#### WORK ITEM
Your answer should consist of the lines below that hold the word "PBEsol".

_____

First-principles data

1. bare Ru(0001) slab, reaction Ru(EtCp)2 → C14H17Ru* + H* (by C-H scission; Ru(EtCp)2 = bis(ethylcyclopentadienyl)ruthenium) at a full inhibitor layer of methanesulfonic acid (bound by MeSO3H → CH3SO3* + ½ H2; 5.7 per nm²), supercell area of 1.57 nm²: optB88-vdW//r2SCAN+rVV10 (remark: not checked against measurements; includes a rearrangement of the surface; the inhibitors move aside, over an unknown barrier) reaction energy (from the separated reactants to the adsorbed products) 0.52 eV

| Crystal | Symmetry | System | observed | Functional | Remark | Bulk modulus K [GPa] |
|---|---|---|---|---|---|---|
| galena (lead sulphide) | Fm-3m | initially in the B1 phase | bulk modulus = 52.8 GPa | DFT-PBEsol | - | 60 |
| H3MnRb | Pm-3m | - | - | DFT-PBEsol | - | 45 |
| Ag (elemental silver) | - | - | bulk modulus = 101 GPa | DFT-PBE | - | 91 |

_____

#### SOLUTION FOR THIS EXERCISE
| galena (lead sulphide) | Fm-3m | initially in the B1 phase | bulk modulus = 52.8 GPa | DFT-PBEsol | - | 60 |
| H3MnRb | Pm-3m | - | - | DFT-PBEsol | - | 45 |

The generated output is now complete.